If a sport gets a score of 2 on the ranking that would mean it is twice as popular with the high status group as it is with the low status group. Or, if a sport gets 0.5 then the likelihood of a high status person participating in the sport is half that of a low status person.

So this is about comparing the appeal of each sport to the two groups, not comparing the total numbers in each group participating.

The two socioeconomic status categories are defined using the N-SEC classification system used in the UK census. Here’s a list of those included in each group:

Higher Status

  1. Higher managerial and professional occupations
  2. Lower managerial and professional occupations
  3. Intermediate occupations (clerical, sales, service)
  4. Small employers and own account workers

Lower Status

5. Lower supervisory and technical occupations
6. Semi-routine occupations
7. Routine occupations
8. Never worked and long-term unemployed

‘Participation’ is defined as taking part in a sport at least once per week.

The UK’s ‘Poshest’ Sport Rankings



Participation Rate Ratio

1 Tennis 3.89
2 Squash 3.00
3 Keep-fit Classes 2.43
4 Golf 2.42
5 Mountaineering 2.40
6 Running 2.28
7 Road Cycling 2.25
8 Swimming – Outdoor 2.09
9 Athletics – Track & Field 2.08
10 Aerobics 2.05
11 Badminton – Indoor 1.87
12 Hockey 1.67
13 Swimming – Indoor 1.60
14 Netball 1.53
15 Fitness & Conditioning 1.50
16 Gym 1.49
17 Table Tennis 1.29
18 Boxing 1.20
19 Karate 1.06
20 Equestrian 1.05
21 Bowls 1.03
22 Shooting 1.00
23 Cricket 0.97
24 Football 0.94
25 Rugby Union – 15-a-side 0.73
26 Tenpin Bowling 0.71
27 Basketball 0.63
28 Snooker 0.60
29 Pool 0.56
30 Angling 0.54
31 Darts 0.40

Note: A high rank doesn’t mean better! The sports that are doing the best to encourage as wide a range of participants as possible are those towards the middle of the table with scores around 1. These are equally attractive to both ends of the social spectrum.

You can see that most sports are more popular with the higher status group than the lower status group (i.e. they have a participation ratio above 1). This reflects the fact that participation in sport as a whole is more common amongst the middle class than the working class.
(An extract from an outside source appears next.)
compound; space group; case; method; K0 [GPa]; observed
YGaO₃; C2/m; -; SevenNet-l3i5 (machine-learned potential); 128; -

Looking at the detail, there are a quite few surprising results. As with the Belgian results, running is pretty high up the list – only just behind golf and mountaineering, but I wouldn’t have guessed rugby or cricket would be in the lower half of the table,or that equestrian sports and shooting have such similar levels of appeal across the classes. But the data is from a very reliable source and from a huge sample, so we have to take it seriously.

I’d love to hear your interpretations for any of these figures.